My dad is a contractor. I spent many of my summer days, and sometimes after school during other seasons working on construction sites. Most of the time it was helping with small tasks, but I know how to help stand walls, provide support when hanging cabinets, muck out a house before drywall, and even help with some concrete pours.
I learned a lot of lessons on that job site, and it is probably where I figured out that being a girl didn’t matter when it came to a job needing to be done. But as I’m thinking about the work I’m engaged in now, the lesson that transfers over the most is the importance of finishing details.
The initial process of building a house is big and messy. Digging for a foundation, putting in footings that need to be secure but not pretty (they will be buried several feet below ground – no one will see them), concrete walls, etc. When framing a house, the wood needs to be straight but blemishes aren’t detractors.

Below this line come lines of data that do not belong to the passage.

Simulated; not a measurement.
{"formula": "Ti4Rh3Ir", "space_group": "P4/mmm", "property": "Bader charges", "method": {"name": "r²SCAN, with Bader's analysis of the density", "program": "our DFT code", "known_error": "In our tests on over 100 crystals, our DFT code's and VASP's mean charges of an element differed by 0.01 e in the median, and by about 0.3 e at most, in perchlorates, where our DFT code's match a calculation with all the electrons."}, "notes": ["Sites are numbered by element in the order of the structure's list, and are given only where an element's atoms differ by 0.05 e or more.", "A Bader charge is not an oxidation state: in a salt it's usually smaller, and in an alloy it also counts how the atoms share the space.", "Our own script averages the atoms' charges, and gives any maximum of the density on a bond between two like atoms of a non-metal or metalloid to those atoms.", "Electrons between the atoms, as in an electride, count as an atom's unless the density has a maximum there.", "The values leave out spin–orbit coupling."], "values": {"mean_charges_e": {"Ti": 1.46, "Rh": -1.41, "Ir": -1.6}, "charges_of_unlike_sites_e": {"Ti1": 1.43, "Ti2": 1.49}, "mean_basin_volumes_Å3": {"Ti": 9.4, "Rh": 19.7, "Ir": 21.1}}, "structure": {"cell": {"a": 2.939, "c": 13.658}, "sites": [["Ti", "2g", 0, 0, 0.1246], ["Ti", "2g", 0, 0, 0.3741], ["Rh", "1c", 0.5, 0.5, 0], ["Rh", "2h", 0.5, 0.5, 0.2479], ["Ir", "1d", 0.5, 0.5, 0.5]], "relaxed_in": "r²SCAN", "starting_structure": "a calculated one from the Alexandria database"}, "ground_state": {"method": "r²SCAN", "program": "our DFT code", "energy_above_hull_meV_per_atom": 27, "magnetic_order": "none"}, "run_times": {"this_property": ["Our DFT code, r²SCAN single point with Bader charges (8 atoms, 864 k-points): 24 s on 4 vCPUs (AMD EPYC)."]}}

eV, so levels may lie further from one edge or both than is given, and one just inside the true gap may be missed.", "Each charge's spin was chosen at a k-point that splits degenerate levels, and in PBEsol unless another came close there, so a higher one may be the true one."], "on DD-RSH-CAM": ["Our DFT code then relaxed the perfect cell and two of the defect's structures in DD-RSH-CAM, on the same lattice. The perfect cell's atoms hardly moved. The valence-band top is the perfect cell's highest level, moved by DD-RSH-CAM's step from its k-point to the true top, and the gap of 5.1 eV is DD-RSH-CAM's by our DFT code. DD-RSH-CAM's share of exact exchange falls from 100% at short range to 15% at long range, which is the inverse of the crystal's electronic permittivity, and is half way between at 0.3 Å. Where a band edge is made of f levels, DD-RSH-CAM's gap can be far too wide. In our tests of CeO₂ and ThO₂, whose f shells are empty, it is 5.0 and 7.3 eV, where HSE06 gives 3.6 and 6.1.", "At each structure's end our DFT code searched for a lower electronic state, with the net spin free. The atoms were held in that search, so it can miss a state that is lower only once they have moved. For the states that count it found none more than 0.03 eV lower.", "With r²SCAN, VASP also relaxed the states that are stable or nearly so in a larger supercell, of 117 atoms whose images lie 12.8 Å apart, and corrected them likewise. That changed their energies by +0.01 eV at +2 and −0.04 eV at +1. DD-RSH-CAM wasn't run in that cell, and its energies at those charges are given the same changes. Any other charge takes the change of the nearest one that was repeated without a trapped carrier. Where its own electron is spread and not trapped, that state takes the change of the one without it.", "As the Fermi level rises through the gap, the defect's charge goes from +2 to +1, then 0. (+2/+1) lies 3.51 eV above the valence-band top and 1.62 eV below the conduction-band bottom. (+1/0) isn't settled: at a charge of 0, a further electron may well be held like the one before it, but this method can't show by how much. It isn't known whether the defect can turn negative.", "Counting from the valence-band top, the study from r²SCAN's energies, in HSE06's gap of 3.6 eV, has (+2/+1) at 3.21 eV; (+1/0) not settled. That puts (+2/+1) 0.42 eV below HSE06's conduction-band bottom. That study's energy at a charge of +1 isn't plain r²SCAN's, whose self-interaction tends to spread a carrier. The trapped electron's energy is taken from its orbital, as calculated in the same structure without that carrier.", "At a charge of +2, it has 4 O at 2.02 Å. At a charge of +1, with one unpaired electron and 97% of the atoms' spin on one Ce, it has 4 O at 2.02 Å.", "The defect's own relaxation in DD-RSH-CAM gained 0.23 eV at +2 and 0.38 eV at +1. With self-interaction taken out, the study in r²SCAN traps an electron 0.42 eV from the conduction-band bottom, at a charge of +1. Methods can differ by half an eV or more on such a carrier, even on one structure.", "At a charge of +1 the defect can capture a hole from the valence-band top, which frees 3.51 eV. The atoms then move, by 1.4 amu^½ Å in mass-weighted distance, and give 1.05 eV to phonons, so the emission peaks at 2.47 eV. Of that relaxation, 0.31 eV is the correction for the cell's size, mostly for the ions' polarisation beyond it. The motion and its forces are only those within the cell. By the forces that set off that motion, the phonons' mean energy is 66 meV, and so the Huang–Rhys factor is 16. That makes the band 0.62 eV wide at half its height in the cold, and 0.67 eV at 300 K. The two states' parabolas cross 1.5 eV up, which is the classical barrier to capture without light. Any error in DD-RSH-CAM's gap passes into these energies. Stiff modes rule the phonons' mean energy, so the Huang–Rhys factor is a lower bound. This hybrid's light, as it's calculated here, wasn't checked against measurement.", "Each charge's spin was chosen at a k-point that splits degenerate levels, and in PBEsol unless another came close there, so a higher one may be the true one."]}, "run_times": ["HSE06 single point, with a search for lower states, in our DFT code, 2 runs (60 to 61 atoms): 208 to 368 s each on 8 vCPUs (AMD EPYC).", "HSE06 relaxation, with a search for lower states, in our DFT code, 3 runs (60 to 61 atoms): 157 to 3,467 s each on 8 vCPUs (AMD EPYC).", "HSE06 band edges of the host in our DFT code (3 atoms): 9 s on 16 vCPUs (AMD EPYC).", "DD-RSH-CAM single point, with a search for lower states, in our DFT code, 2 runs (60 to 61 atoms): 705 to 804 s each on 8 vCPUs (AMD EPYC, Intel Xeon).", "DD-RSH-CAM relaxation, with a search for lower states, in our DFT code, 4 runs (60 to 61 atoms): 226 to 6,815 s each on 8 vCPUs (AMD EPYC, Intel Xeon).", "DD-RSH-CAM band edges of the host in our DFT code (3 atoms): 10 s on 16 vCPUs (AMD EPYC).", "HSE06 single point of a reference in our DFT code (2 atoms): 28 s on 8 vCPUs (AMD EPYC).", "r²SCAN single point, with a search for lower states, in our DFT code, 3 runs (60 to 61 atoms): 41 to 43 s each on 8 vCPUs (AMD EPYC).", "r²SCAN single point of a reference in our DFT code (2 atoms): 6 s on 8 vCPUs (AMD EPYC)."]}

[-0.17, 0.83, 4.0, 5.4, 6.4], "RPBE": [-0.48, 0.88, 3.5, 5.0, 6.0], "bonds_at_the_saddle": "C–C 1.90 Å", "log10_prefactor": 12.7}, {"step": "CH3C(C)O* → CH3CO* + C*", "times": "3", "rev-vdW-DF2": [-0.16, 0.63, 5.1, 6.3, 7.0], "r²SCAN+rVV10": [-0.36, 0.52, 6.3, 7.2, 7.8], "optB88-vdW": [-0.11, 0.71, 4.3, 5.6, 6.5], "RPBE": [0.12, 0.95, 1.7, 3.4, 4.6], "bonds_at_the_saddle": "C–C 1.96 Å", "log10_prefactor": 11.8}, {"step": "CH* → C* + H*", "times": "3", "rev-vdW-DF2": [0.47, 1.1, 2.6, 4.5, 5.8], "r²SCAN+rVV10": [0.37, 1.05, 3.2, 4.9, 6.2], "optB88-vdW": [0.5, 1.17, 1.9, 3.9, 5.3], "RPBE": [0.54, 1.17, 1.9, 3.9, 5.3], "bonds_at_the_saddle": "C–H 1.53 Å", "log10_prefactor": 14.2}, {"step": "CH3CO* + H* → CH3CHO*", "times": "6", "rev-vdW-DF2": [0.84, 0.98, 0.6, 2.5, 3.8], "r²SCAN+rVV10": [0.93, 1.11, -0.8, 1.3, 2.8], "optB88-vdW": [0.82, 0.97, 0.7, 2.6, 3.9], "RPBE": [0.96, 1.01, 0.2, 2.2, 3.6], "bonds_at_the_saddle": "C–H 1.16 Å", "log10_prefactor": 11.1}, {"step": "CH3CHO* → CH3CHO(g)", "times": "6", "rev-vdW-DF2": [0.92, 0.92, 9.1, 10.7, 11.7], "r²SCAN+rVV10": [1.19, 1.19, 6.3, 8.3, 9.7], "optB88-vdW": [0.9, 0.9, 9.3, 10.8, 11.9], "RPBE": [-0.11, 0.0, 13.0, 13.1, 13.1], "log10_prefactor": 18.8}, {"step": "Ir* → Ir(s)", "reaction_energy_eV": {"rev-vdW-DF2": -1.83, "r²SCAN+rVV10": -1.93, "optB88-vdW": -1.73, "RPBE": -1.72}}]}, {"dose": "CH3OH", "sum": "9/2 CH3OH(g) + 6 C* → 3/2 C2H4(g) + 9/2 HCHO(g) + 3 CH*", "steps": [{"step": "CH3OH(g) → CH3OH*", "times": "9/2", "rev-vdW-DF2": [-0.71, 0.0, 5.2, 5.1, 5.1], "r²SCAN+rVV10": [-0.9, 0.0, 5.2, 5.1, 5.1], "optB88-vdW": [-0.73, 0.0, 5.2, 5.1, 5.1], "RPBE": [-0.04, 0.0, 1.5, 1.7, 1.8]}, {"step": "CH3OH* → CH3O* + H*", "times": "9/2", "rev-vdW-DF2": [0.16, 0.7, 6.9, 7.8, 8.5], "r²SCAN+rVV10": [0.09, 0.77, 6.2, 7.2, 8.0], "optB88-vdW": [0.17, 0.73, 6.6, 7.6, 8.3], "RPBE": [0.36, 0.81, 5.7, 6.9, 7.7], "bonds_at_the_saddle": "O–H 1.46 Å", "log10_prefactor": 14.0}, {"step": "CH3O* → HCHO* + H*", "times": "9/2", "rev-vdW-DF2": [-0.37, 0.3, 11.0, 11.3, 11.5], "r²SCAN+rVV10": [-0.44, 0.3, 11.0, 11.3, 11.5], "optB88-vdW": [-0.31, 0.33, 10.7, 11.0, 11.3], "RPBE": [-0.26, 0.28, 11.2, 11.4, 11.6], "bonds_at_the_saddle": "C–H 1.66 Å", "log10_prefactor": 13.9}, {"step": "HCHO* → HCHO(g)", "times": "9/2", "rev-vdW-DF2": [1.08, 1.08, 7.0, 8.8, 10.0], "r²SCAN+rVV10": [1.33, 1.33, 4.3, 6.6, 8.1], "optB88-vdW": [1.03, 1.03, 7.5, 9.2, 10.4], "RPBE": [0.27, 0.27, 13.0, 13.1, 13.1], "log10_prefactor": 18.3}, {"step": "C* + H* → CH*", "times": "6", "rev-vdW-DF2": [-0.47, 0.63, 6.5, 7.6, 8.4], "r²SCAN+rVV10": [-0.37, 0.68, 6.0, 7.2, 8.1], "optB88-vdW": [-0.5, 0.66, 6.2, 7.3, 8.2], "RPBE": [-0.54, 0.62, 6.6, 7.7, 8.5], "bonds_at_the_saddle": "C–H 1.53 Å", "log10_prefactor": 13.2}, {"step": "2 CH* → C2H2*", "times": "3/2", "rev-vdW-DF2": [0.63, 1.26, -0.6, 1.8, 3.5], "r²SCAN+rVV10": [0.71, 1.31, -1.2, 1.3, 3.0], "optB88-vdW": [0.56, 1.23, -0.3, 2.0, 3.6], "RPBE": [0.58, 1.23, -0.3, 2.0, 3.6], "bonds_at_the_saddle": "C–C 2.33 Å", "log10_prefactor": 12.9}, {"step": "C2H2* + H* → CH2CH*", "times": "3/2", "rev-vdW-DF2": [0.35, 0.67, 5.7, 6.9, 7.8], "r²SCAN+rVV10": [0.48, 0.69, 5.4, 6.7, 7.6], "optB88-vdW": [0.29, 0.71, 5.3, 6.6, 7.5], "RPBE": [0.29, 0.67, 5.7, 6.9, 7.8], "bonds_at_the_saddle": "C–H 1.37 Å", "log10_prefactor": 12.8}, {"step": "CH2CH* + H* → C2H4*", "times": "3/2", "rev-vdW-DF2": [0.17, 0.45, 8.0, 8.8, 9.4], "r²SCAN+rVV10": [0.25, 0.45, 8.0, 8.8, 9.4], "optB88-vdW": [0.08, 0.48, 7.6, 8.5, 9.2], "RPBE": [0.06, 0.45, 8.0, 8.8, 9.4], "bonds_at_the_saddle": "C–H 1.48 Å", "log10_prefactor": 12.7}, {"step": "C2H4* → C2H4(g)", "times": "3/2", "rev-vdW-DF2": [1.39, 1.39, 2.7, 5.1, 6.8], "r²SCAN+rVV10": [1.6, 1.6, 0.4, 3.2, 5.2], "optB88-vdW": [1.35, 1.35, 3.1, 5.5, 7.1], "RPBE": [0.61, 0.61, 11.0, 12.0, 12.7], "log10_prefactor": 17.3}]}]}, "competing_reactions": {"fastest_steps_of_each_reactant_and_ligand": {"Ir(acac)3*": [{"step": "Ir(acac)3* → Ir(CH3C(O)CC(CH3)O)(acac)2* + H*", "values": "as above"}, {"step": "Ir(acac)3* → Ir(acac)3(g)", "rev-vdW-DF2": [2.22, 2.22, -1.2, 3.0, 5.9], "r²SCAN+rVV10": [3.06, 3.06, -10.1, -4.4, -0.3], "optB88-vdW": [2.22, 2.22, -1.2, 3.0, 5.9], "RPBE": [-1.53, 0.0, 13.0, 13.1, 13.1], "log10_prefactor": 22.5}, {"step": "Ir(acac)3* + H* → Ir(acac)2* 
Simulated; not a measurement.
{"series": "A molecule breaks one of a surface atom's bonds (the etchant: HF; the proton's relay: none; the surface: α-quartz SiO₂(0001) with 9.7 geminal silanols per nm²; the site: 1; the atom's end groups at first: F₂; the kind of bond: one to the solid; the earlier steps' gas: HF)", "what_changes": "the number of earlier steps on that atom", "about": "These values are gathered from the members' own records, and the series may have further members that aren't given here. A pair of members is compared in the methods that have both. The methods disagree on it if two put it in opposite orders, each by more than any stated margin, and it's otherwise too close to tell if one is within that margin. Signs are counted likewise. A percentage is null where the mean size is within the margin. Agreement between methods doesn't show that they're right.", "quantities": [{"quantity": "the barrier from the lowest earlier minimum on the surface to the saddle, in eV", "methods_and_checks": ["Plane-wave PAW DFT on slabs in the DFT code, with no zero-point terms. A learned potential proposed the structures, r²SCAN+rVV10 converged them, and any other method is a single point on those. Where 19 saddles from the same search were set against experiments, mostly for small molecules on silicon and metals, r²SCAN+rVV10's energy from the gas was off by 0.38 eV on average (76% of their mean size), and too low in 18. Against seven measured activation energies of eliminations from silanes, halodisilanes and germanes in the gas, r²SCAN+rVV10 with zero-point terms was off by 0.18 eV on average (8%), and missed our mark on the changes between like reactions (0.28 eV off, or about 100% of their mean size). On those molecules ωB97M-V (7%) and CCSD(T) (5%) met our marks. The highest step of one atom's removal didn't predict the measured activation energies of eight whole etches of Si and SiO₂, and missed our mark. Four of those, all by halogens or their atoms, had a stage for which no path to a stable product was found, and the other four were off by 1.0 eV on average (about 80%). RPBE has no dispersion term, so can put a state that dispersion binds, as it does a large adsorbed molecule, far too high. The methods' agreement is therefore also counted without it. A value “on a cluster” is a hybrid's on the slab, corrected to the named method on a cluster that is cut from it, and so isn't independent of that hybrid's."], "members": [{"member": "0, (*O)₂SiF₂, bond to *O (a back bond)", "note": "Its own record lists a doubt.", "r²SCAN+rVV10": 1.48, "CCSD(T) on a cluster": 1.69, "HSE06-D3(BJ)": 1.58, "rev-vdW-DF2": 1.45, "RPBE": 1.62, "ωB97M-V": 1.58}, {"member": "1, (*O)SiF₃, bond to *O (a back bond)", "note": "Its own record lists a doubt.", "r²SCAN+rVV10": 1.44, "CCSD(T) on a cluster": 1.64, "HSE06-D3(BJ)": 1.52, "rev-vdW-DF2": 1.48, "RPBE": 1.71, "ωB97M-V": 1.52}], "agreement": {"margin": 0.03, "all methods but CCSD(T) on a cluster and RPBE": {"on_each_member's_sign": {"agree": 2, "disagree": 0}, "on_each_pair's_order": {"agree": 0, "disagree": 0, "too_close_to_tell": 1}}, "all methods": {"on_each_member's_sign": {"agree": 2, "disagree": 0}, "on_each_pair's_order": {"agree": 0, "disagree": 1}}, "HSE06-D3(BJ) against r²SCAN+rVV10": {"on_each_member's_sign": {"agree": 2, "disagree": 0}, "on_each_pair's_order": {"agree": 1, "disagree": 0}, "mean_difference": 0.09, "mean_absolute_difference_as_percent_of_the_mean_size": 6.2, "mean_absolute_difference_in_changes_between_members_as_percent_of_their_mean_size": 50.0}, "rev-vdW-DF2 against r²SCAN+rVV10": {"on_each_member's_sign": {"agree": 2, "disagree": 0}, "on_each_pair's_order": {"agree": 0, "disagree": 0, "too_close_to_tell": 1}, "mean_difference": 0.005, "mean_absolute_difference_as_percent_of_the_mean_size": 2.4, "mean_absolute_difference_in_changes_between_members_as_percent_of_their_mean_size": 175.0}, "ωB97M-V against r²SCAN+rVV10": {"on_each_member's_sign": {"agree": 2, "disagree": 0}, "on_each_pair's_order": {"agree": 1, "disagree": 0}, "mean_difference": 0.09, "mean_absolute_difference_as_percent_of_the_mean_size": 6.2, "mean_absolute_difference_in_changes_between_members_as_percent_of_their_mean_size": 50.0}, "CCSD(T) on a cluster against r²SCAN+rVV10": {"on_each_member's_sign": {"agree": 2, "disagree": 0}, "on_each_pair's_order": {"agree": 1, "disagree": 0}, "mean_difference": 0.205, "mean_absolute_difference_as_percent_of_the_mean_size": 14.0, "mean_absolute_difference_in_changes_between_members_as_percent_of_their_mean_size": 25.0}, "RPBE against r²SCAN+rVV10": {"on_each_member's_sign": {"agree": 2, "disagree": 0}, "on_each_pair's_order": {"agree": 0, "disagree": 1}, "mean_difference": 0.205, "mean_absolute_difference_as_percent_of_the_mean_size": 14.0, "mean_absolute_difference_in_changes_between_members_as_percent_of_their_mean_size": 325.0}}}, {"quantity": "the largest rise on the whole way from the reactants to the products, any desorption included, in eV", "methods_and_checks": ["Plane-wave PAW DFT on slabs in the DFT code, with no zero-point terms. A learned potential proposed the structures, r²SCAN+rVV10 converged them, and any other method is a single point on those. Where 19 saddles from the same search were set against experiments, mostly for small molecules on silicon and metals, r²SCAN+rVV10's energy from the gas was off by 0.38 eV on average (76% of their mean size), and too low in 18. Against seven measured activation energies of eliminations from silanes, halodisilanes and germanes in the gas, r²SCAN+rVV10 with zero-point terms was off by 0.18 eV on average (8%), and missed our mark on the changes between like reactions (0.28 eV off, or about 100% of their mean size). On those molecules ωB97M-V (7%) and CCSD(T) (5%) met our marks. The highest step of one atom's removal didn't predict the measured activation energies of eight whole etches of Si and SiO₂, and missed our mark. Four of those, all by halogens or their atoms, had a stage for which no path to a stable product was found, and the other four were off by 1.0 eV on average (about 80%). RPBE has no dispersion term, so can put a state that dispersion binds, as it does a large adsorbed molecule, far too high. The methods' agreement is therefore also counted without it. A value “on a cluster” is a hybrid's on the slab, corrected to the named method on a cluster that is cut from it, and so isn't independent of that hybrid's."], "members": [{"member": "0, (*O)₂SiF₂, bond to *O (a back bond)", "note": "Its own record lists a doubt.", "r²SCAN+rVV10": 1.48, "CCSD(T) on a cluster": 1.69, "HSE06-D3(BJ)": 1.58, "rev-vdW-DF2": 1.45, "RPBE": 1.62, "ωB97M-V": 1.58}, {"member": "1, (*O)SiF₃, bond to *O (a back bond)", "note": "Its own record lists a doubt.", "r²SCAN+rVV10": 1.44, "CCSD(T) on a cluster": 1.64, "HSE06-D3(BJ)": 1.52, "rev-vdW-DF2": 1.48, "RPBE": 1.71, "ωB97M-V": 1.52}], "agreement": {"margin": 0.03, "all methods but CCSD(T) on a cluster and RPBE": {"on_each_member's_sign": {"agree": 2, "disagree": 0}, "on_each_pair's_order": {"agree": 0, "disagree": 0, "too_close_to_tell": 1}}, "all methods": {"on_each_member's_sign": {"agree": 2, "disagree": 0}, "on_each_pair's_order": {"agree": 0, "disagree": 1}}, "HSE06-D3(BJ) against r²SCAN+rVV10": {"on_each_member's_sign": {"agree": 2, "disagree": 0}, "on_each_pair's_order": {"agree": 1, "disagree": 0}, "mean_difference": 0.09, "mean_absolute_difference_as_percent_of_the_mean_size": 6.2, "mean_absolute_difference_in_changes_between_members_as_percent_of_their_mean_size": 50.0}, "rev-vdW-DF2 against r²SCAN+rVV10": {"on_each_member's_sign": {"agree": 2, "disagree": 0}, "on_each_pair's_order": {"agree": 0, "disagree": 0, "too_close_to_tell": 1}, "mean_difference": 0.005, "mean_absolute_difference_as_percent_of_the_mean_size": 2.4, "mean_absolute_difference_in_changes_between_members_as_percent_of_their_mean_size": 175.0}, "ωB97M-V against r²SCAN+rVV10": {"on_each_member's_sign": {"agree": 2, "disagree": 0}, "on_each_pair's_order": {"agree": 1, "disagree": 0}, "mean_difference": 0.09, "mean_absolute_difference_as_percent_of_the_mean_size": 6.2, "mean_absolute_difference_in_changes_between_members_as_percent_of_their_mean_size": 50.0}, "CCSD(T) on a cluster against r²SCAN+rVV10": {"on_each_member's_sign": {"agree": 2, "disagree": 0}, "on_each_pair's_order": {"agree": 1, "disagree": 0}, "mean_difference": 0.205, "mean_absolute_difference_as_percent_of_the_mean_size": 14.0, "mean_absolute_difference_in_changes_between_members_as_percent_of_their_mean_size": 25.0}, "RPBE against r²SCAN+rVV10": {"on_each_member's_sign": {"agree": 2, "disagree": 0}, "on_each_pair's_order": {"agree": 0, "disagree": 1}, "mean_difference": 0.205, "mean_absolute_difference_as_percent_of_the_mean_size": 14.0, "mean_absolute_difference_in_changes_between_members_as_percent_of_their_mean_size": 325.0}}}, {"quantity": "the saddle's energy from the gas, in eV", "methods_and_checks": ["Plane-wave PAW DFT on slabs in the DFT code, with no zero-point terms. A learned potential proposed the structures, r²SCAN+rVV10 converged them, and any other method is a single point on those. Where 19 saddles from the same search were set against experiments, mostly for small molecules on silicon and metals, r²SCAN+rVV10's energy from the gas was off by 0.38 eV on average (76% of their mean size), and too low in 18. Against seven measured activation energies of eliminations from silanes, halodisilanes and germanes in the gas, r²SCAN+rVV10 with zero-point terms was off by 0.18 eV on average (8%), and missed our mark on the changes between like reactions (0.28 eV off, or about 100% of their mean size). On those molecules ωB97M-V (7%) and CCSD(T) (5%) met our marks. The highest step of one atom's removal didn't predict the measured activation energies of eight whole etches of Si and SiO₂, and missed our mark. Four of those, all by halogens or their atoms, had a stage for which no path to a stable product was found, and the other four were off by 1.0 eV on average (about 80%). RPBE has no dispersion term, so can put a state that dispersion binds, as it does a large adsorbed molecule, far too high. The methods' agreement is therefore also counted without it. A value “on a cluster” is a hybrid's on the slab, corrected to the named method on a cluster that is cut from it, and so isn't independent of that hybrid's."], "members": [{"member": "0, (*O)₂SiF₂, bond to *O (a back bond)", "note": "Its own record lists a doubt.", "r²SCAN+rVV10": 0.78, "CCSD(T) on a cluster": 1.06, "HSE06-D3(BJ)": 0.95, "rev-vdW-DF2": 0.84, "RPBE": 1.26, "ωB97M-V": 0.94}, {"member": "1, (*O)SiF₃, bond to *O (a back bond)", "note": "Its own record lists a doubt.", "r²SCAN+rVV10": 0.87, "CCSD(T) on a cluster": 1.2, "HSE06-D3(BJ)": 1.04, "rev-vdW-DF2": 1.0, "RPBE": 1.56, "ωB97M-V": 1.06}], "agreement": {"margin": 0.03, "all methods but CCSD(T) on a cluster and RPBE": {"on_each_member's_sign": {"agree": 2, "disagree": 0}, "on_each_pair's_order": {"agree": 1, "disagree": 0}}, "all methods": {"on_each_member's_sign": {"agree": 2, "disagree": 0}, "on_each_pair's_order": {"agree": 1, "disagree": 0}}, "HSE06-D3(BJ) against r²SCAN+rVV10": {"on_each_member's_sign": {"agree": 2, "disagree": 0}, "on_each_pair's_order": {"agree": 1, "disagree": 0}, "mean_difference": 0.17, "mean_absolute_difference_as_percent_of_the_mean_size": 20.6, "mean_absolute_difference_in_changes_between_members_as_percent_of_their_mean_size": 0.0}, "rev-vdW-DF2 against r²SCAN+rVV10": {"on_each_member's_sign": {"agree": 2, "disagree": 0}, "on_each_pair's_order": {"agree": 1, "disagree": 0}, "mean_difference": 0.095, "mean_absolute_difference_as_percent_of_the_mean_size": 11.5, "mean_absolute_difference_in_changes_between_members_as_percent_of_their_mean_size": 77.8}, "ωB97M-V against r²SCAN+rVV10": {"on_each_member's_sign": {"agree": 2, "disagree": 0}, "on_each_pair's_order": {"agree": 1, "disagree": 0}, "mean_difference": 0.175, "mean_absolute_difference_as_percent_of_the_mean_size": 21.2, "mean_absolute_difference_in_changes_between_members_as_percent_of_their_mean_size":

So to it is in the case of most people who write. We are drafting, laying the groundwork, getting the stuff mostly where it goes, etc. Especially in the case of NaNoWriMo, pretty tends to take a back seat.
When my dad walks by a cabinet job, or a trim job (baseboard, casing around a door, etc.), he can’t help but run his calloused fingers over it. He is looking for seams that aren’t even, if the angles cut align perfectly – so much so that touching can’t feel a bump in any part of the connection.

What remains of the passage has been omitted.